Fragments from a Neo-Master Memory Palace

Dongguan, China

0002078 CE


Neo-Master Memory palaces were folk memorials made in the post-internet Age to commemorate communities lost in the destruction of all digital platforms. Their makers were predominantly Chinese nostalgia cults, established to revive the group identities of important online ‘landscapes’ forged in the pre-apocalypse transition from analogue to digital lifeways. 


IMoB 33114.

Curator
Minory/ subculture people hybrid, present
Early-Anthropocene

Portraits of the Smarts

China

c. early 22nd century


The name Master relates to a person who has great skill or proficiency; a term of respect for an elite, influential artist who creates masterpieces; an owner, lord, or people who have gained control over a particular situation, and who usually have people working for them, such as slaves; a man in charge of an organization or group. There is also a phrase 'future master' , which is used to describe children in socialist countries, which also has resonance with my phrase. The idea of being the '57th minority' in a culture with 56 acknowledged monorities refers to a mastery that once belonged to the Smart. 'Be your own master' is the desire of young migrants in urban and rural areas, both online and in reality. 

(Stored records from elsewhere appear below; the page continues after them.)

monoclinic SnCdAg2Te3S (space group Cm) was studied in r2SCAN+rVV10, where its Ag rms displacement from equilibrium along a, ⟨u_a²⟩^(1/2), at 298 K equals 0.211 Å, its u_rms(Ag) along b at 298 K equals 0.196 Å, its rms displacement of Ag along c at 298 K equals 0.213 Å, its Cd rms displacement from equilibrium along a, ⟨u_a²⟩^(1/2), at 298 K equals 0.159 Å, its u_rms(Cd) along b at 298 K equals 0.154 Å and its rms displacement of Cd along c at 298 K equals 0.173 Å.
Within r2SCAN meta-GGA, β-tantalum oxynitride is found to have a N rms displacement from equilibrium along a, ⟨u_a²⟩^(1/2), at 298 K of 0.062 Å, a u_rms(N) along b at 298 K of 0.056 Å and an rms displacement of N along c at 298 K of 0.057 Å.
Within r2SCAN meta-GGA, CaS3O10 (space group P21/c) is found to have a Ca rms displacement from equilibrium along a, ⟨u_a²⟩^(1/2), at 298 K of 0.103 Å, a u_rms(Ca) along b at 298 K of 0.108 Å, an rms displacement of Ca along c at 298 K of 0.103 Å, a S rms displacement from equilibrium along a, ⟨u_a²⟩^(1/2), at 298 K of 0.104 Å, a u_rms(S) along b at 298 K of 0.102 Å and an rms displacement of S along c at 298 K of 0.103 Å.
Within r2SCAN+rVV10, orthorhombic CuCeCsS3 (space group Cmcm) is found to have a Cu rms displacement from equilibrium along a, ⟨u_a²⟩^(1/2), at 298 K of 0.119 Å, a u_rms(Cu) along b at 298 K of 0.129 Å, an rms displacement of Cu along c at 298 K of 0.096 Å, a S rms displacement from equilibrium along a, ⟨u_a²⟩^(1/2), at 298 K of 0.095 Å, a u_rms(S) along b at 298 K of 0.107 Å and an rms displacement of S along c at 298 K of 0.095 Å.
Within r2SCAN+rVV10, tungstenite (tungsten disulphide) (space group P6_3/mmc) is found to have an rms displacement of W along c at 298 K of 0.074 Å, a r.m.s. amplitude of thermal vibration of W transverse to the c-axis at T = 298 K of 0.054 Å, an rms displacement of S along c at 298 K of 0.078 Å and a r.m.s. amplitude of thermal vibration of S transverse to the c-axis at T = 298 K of 0.068 Å.
monoclinic Ba3Si4P6 (space group P2_1/m) was studied in r2SCAN meta-GGA, where its Ba rms displacement from equilibrium along a, ⟨u_a²⟩^(1/2), at 298 K equals 0.103 Å, its u_rms(Ba) along b at 298 K equals 0.144 Å, its rms displacement of Ba along c at 298 K equals 0.105 Å, its Si rms displacement from equilibrium along a, ⟨u_a²⟩^(1/2), at 298 K equals 0.081 Å, its u_rms(Si) along b at 298 K equals 0.093 Å and its rms displacement of Si along c at 298 K equals 0.083 Å.
ZnGaAsS (space group R3m) was studied in r2SCAN meta-GGA, where its rms displacement of S along c at 298 K equals 0.085 Å and its r.m.s. amplitude of thermal vibration of S transverse to the c-axis at T = 298 K equals 0.091 Å.
Within r2SCAN+rVV10, monoclinic Ca5BaTe6 (space group C2/m) is found to have a Ba rms displacement from equilibrium along a, ⟨u_a²⟩^(1/2), at 298 K of 0.105 Å, a u_rms(Ba) along b at 298 K of 0.105 Å, an rms displacement of Ba along c at 298 K of 0.104 Å, a Ca rms displacement from equilibrium along a, ⟨u_a²⟩^(1/2), at 298 K of 0.115 Å, a u_rms(Ca) along b at 298 K of 0.114 Å and an rms displacement of Ca along c at 298 K of 0.114 Å.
Formula & Symmetry & Case & Theory & Theoretical E$_{gap}$ [eV] \\
\hline
LiPF$_{6}$ & P312, no. 149 & start: r²SCAN & GW (G0W0@r²SCAN) & 13.97 \\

Q: What does DFT-PBE give for ordered Cd$_{0.5}$Zn$_{0.5}$Sb$_{2}$ (110) (F222) (slab thickness = 9.2 Å)?
A: The electron affinity is 4.1 eV.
{"compound": "monoclinic C5Cl3MnO5Sn", "space_group": "#14", "method": "HSEsol", "computed E_g^dir [eV]": 4.645}
{"compound": "tetragonal Cs2SnH5F", "space_group": "#107", "system": "fixed Rb2SnH5F cell", "method": "LDA", "computed E_g^dir [eV]": 2.420}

First-principles data

SnPb$_4$Se$_2$Te$_3$ (I4mm) by MACE-MPA-0 (machine-learned potential) => lowest optical phonon frequency at Γ (imaginary shown as negative) -37.75 cm-1
Zn$_2$SnSb$_2$ (I4cm) by r2SCAN => lowest optical phonon frequency at Γ (imaginary shown as negative) -49.58 cm-1
Ga$_4$Cu$_4$Sr (I4/m) by PET-OMat-S (machine-learned potential) => lowest optical phonon frequency at Γ (imaginary shown as negative) 42.45 cm-1
Zn$_5$S$_2$SeTe$_2$ (R3m) by PET-OMAD-S+D3(BJ) (machine-learned potential) => lowest optical phonon frequency at Γ (imaginary shown as negative) 31.09 cm-1
AlCoRhRu (P3m1) by PBEsol => lowest optical phonon frequency at Γ (imaginary shown as negative) 93.56 cm-1
Ga$_2$GeSe (I$\bar{4}$2d) by PBEsol => lowest optical phonon frequency at Γ (imaginary shown as negative) 62.29 cm-1
CoFe$_5$Hf$_6$ (Immm) by MACE-MPA-0 (machine-learned potential) => lowest optical phonon frequency at Γ (imaginary shown as negative) 78.23 cm-1
Al$_6$Cu$_2$AgNi (Cm) by PET-OMat-S (machine-learned potential) => lowest optical phonon frequency at Γ (imaginary shown as negative) 84.68 cm-1
Al$_4$YMg (Immm) by PBEsol => lowest optical phonon frequency at Γ (imaginary shown as negative) 28.35 cm-1
PtCoGe$_4$ (R$\bar{3}$m) by PET-OMat-S (machine-learned potential) => lowest optical phonon frequency at Γ (imaginary shown as negative) 63.30 cm-1
Al$_3$CuPt (P3m1) by PET-OMAD-S (machine-learned potential) => lowest optical phonon frequency at Γ (imaginary shown as negative) 108.7 cm-1
PbHgO$_3$ (R$\bar{3}$) by MACE-MPA-0 (machine-learned potential) => lowest optical phonon frequency at Γ (imaginary shown as negative) 59.35 cm-1
PdIrNb$_2$ (P4/mmm) by PET-MAD-S 1.6 (machine-learned potential) => lowest optical phonon frequency at Γ (imaginary shown as negative) 95.21 cm-1
AlAg$_8$ (I4/mmm) by EAM (force field) => lowest optical phonon frequency at Γ (imaginary shown as negative) 89.48 cm-1
Cd4HgO5 (C2/m) by MACE-MPA-0 (machine-learned potential) => lowest optical phonon frequency at Γ (imaginary shown as negative) 57.85 cm-1
VCoNi2Si5 (Imm2) by PBEsol => lowest optical phonon frequency at Γ (imaginary shown as negative) 117.8 cm-1
MoCrC (P3m1) by PET-OMat-S (machine-learned potential) => lowest optical phonon frequency at Γ (imaginary shown as negative) 213.8 cm-1
Ag5Al2 (R-3m) by PBEsol => lowest optical phonon frequency at Γ (imaginary shown as negative) 38.85 cm-1
PdRhIr (P$\bar{3}$m1) by PBEsol => lowest optical phonon frequency at Γ (imaginary shown as negative) 59.13 cm-1
Cu2SnCl6 (R3) by SevenNet-l3i5+D3(BJ) (machine-learned potential) => lowest optical phonon frequency at Γ (imaginary shown as negative) 59.13 cm-1
NbK$_2$RbO$_4$ (I$\bar{4}$2m) by PBEsol => lowest optical phonon frequency at Γ (imaginary shown as negative) 63.11 cm-1, relative permittivity ε$_r$ (electronic contribution, averaged over directions) 2.622, directionally averaged long-wavelength refractive index 1.619, Δn (n$_e$ − n$_o$) -0.021
Cu$_6$Ag (R$\bar{3}$) by PBEsol => lowest optical phonon frequency at Γ (imaginary shown as negative) 121.5 cm-1
AsSeCl (P3m1) by rev-vdW-DF2 => lowest optical phonon frequency at Γ (imaginary shown as negative) 106.5 cm-1
Al$_3$GaInSb$_5$ (R3m) by PBEsol => lowest optical phonon frequency at Γ (imaginary shown as negative) 28.45 cm-1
mBJ run on SrAl2HfO6 (R32), at 8 GPa finished: electron band mass = 0.88 mₑ
r2SCAN+D3(BJ) run on PbCdSSe (R3m) finished: electron band mass = 0.22 mₑ
PBE+D3 run on MgZn5O6 (Cm) finished: electron band mass = 0.20 mₑ
DFT-PBEsol run on cubic perovskite yttrium orthoaluminate (Pm-3m), at a pressure of 7.5 GPa finished: electron band mass = 0.44 mₑ
DFT-PBE run on Sc7GaN8 (P2/m) (remark: doubtful: the gap is so narrow that the bands may be inverted) finished: electron band mass = 0.22 mₑ
DFT-PBE run on zinc aluminate spinel (Fd-3m), (001) plane strained biaxially by -3% finished: electron band mass = 0.35 mₑ
DFT (LDA) run on GeBi3SbTe7 (P3m1) (remark: doubtful: the gap is so narrow that the bands may be inverted) finished: electron band mass = 0.11 mₑ
DFT-PBEsol run on GeSi4C5 (R3m) finished: electron band mass = 0.32 mₑ
DFT-PBE run on ZrO2 (Pca21), -3.6% biaxial strain in the (100) plane finished: electron band mass = 1.09 mₑ
PBEsol+U run on ScBi2FeO6 (R3) (remark: doubtful) finished: electron band mass = 2.49 mₑ
DFT-PBE run on Sb2S3, sheet, +1.6% biaxial strain in its plane finished: electron band mass = 0.22 mₑ
WC run on InSbSeTe2, 2D sheet finished: electron band mass = 0.28 mₑ
DFT-r2SCAN run on Na2GeO3 (Cmc21) finished: electron band mass = 0.43 mₑ
DFT-r2SCAN run on ScIn2AlO6 (P-6m2) finished: electron band mass = 0.30 mₑ
DFT-PBEsol run on w-aluminum nitride, (10-10) plane strained biaxially by -1.6% finished: electron band mass = 0.31 mₑ
DFT (LDA) run on yttrium tantalate (P-4m2) (remark: doubtful) finished: electron band mass = 0.63 mₑ
DFT-PBEsol run on Mg2Sn2GeO8 (C2/m) finished: electron band mass = 0.29 mₑ
DFT-PBEsol run on Cs4TiSnCl12 (P4/mmm), at a pressure of 1 GPa finished: electron band mass = 2.79 mₑ
DFT (LDA) run on GeSiO4 (Pc), +1.5% biaxial strain in the (001) plane finished: electron band mass = 0.53 mₑ
WC run on HfZrS4, 2D sheet, biaxial strain ε∥ = +1.5% (remark: doubtful) finished: electron band mass = 0.55 mₑ
DFT-PBE run on Sr2ZrSnO6 (I4/m) finished: electron band mass = 0.47 mₑ
optB88-vdW run on Li2TiO3 (C2/c), -2.4% biaxial strain in the (001) plane finished: electron band mass = 1.01 mₑ
vdW-DF-C09 run on InGa7P5As3 (Cm) finished: electron band mass = 0.06 mₑ
DFT-PBEsol run on YAuOS (P3m1) (remark: doubtful: the gap is so narrow that the bands may be inverted) finished: electron band mass = 0.22 mₑ
SCAN run on HfPtS4 (P2/m) finished: electron band mass = 0.44 mₑ
DFT-PBE run on Al3AsSb2 (P3m1) finished: electron band mass = 0.19 mₑ
revPBE+D3(BJ) run on anti-K2NiF4-type Sr4P2O, (001) plane strained biaxially by +3% finished: electron band mass = 0.32 mₑ
optB88-vdW run on TiSi3O8 (P3m1), +4.5% (10-10) biaxial strain, out-of-plane dimension fixed (remark: doubtful) finished: electron band mass = 5.26 mₑ
AM05 run on HfSi5N8 (Pm) finished: electron band mass = 0.92 mₑ
DFT (LDA) run on ZnBe2N2 (P-3m1) (remark: doubtful) finished: electron band mass = 0.35 mₑ
DFT-r2SCAN run on Zr3GeO8 (Pmmm) finished: electron band mass = 0.39 mₑ
DFT-r2SCAN run on rutile GeO2 (P42/mnm) finished: electron band mass = 0.25 mₑ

This object used GAN technology to deep learn thousands of Chinese ethnic minority portraits and photos of Smart selfie from the internet, to generate a group portrait as avatars of Neo-mastr. By collecting typical images and videos of Smart – an internet subculture in China on online platforms, it transforms virtual space into a 'memory palace' for the archaeological history of the Smart people through the digging of the remains of smart people on the Internet. Here is a place for Chinese netizens from the 2000s to get nostalgic about their unique subculture: Smart (Sha-ma-te 杀马特). Smarts are post internet folk art forces that has risen along with the popularity of the Internet in urban and rural areas. There is a lot of global influence in them – punk and goth from the West and Japanese visuals; Korea wave from the East. There are also some primitive tribal customs of ethnic minorities. They are the product of the paradoxical transition from agrarian tradition to urbanization, the one-child policy and the second generation of migrant workers.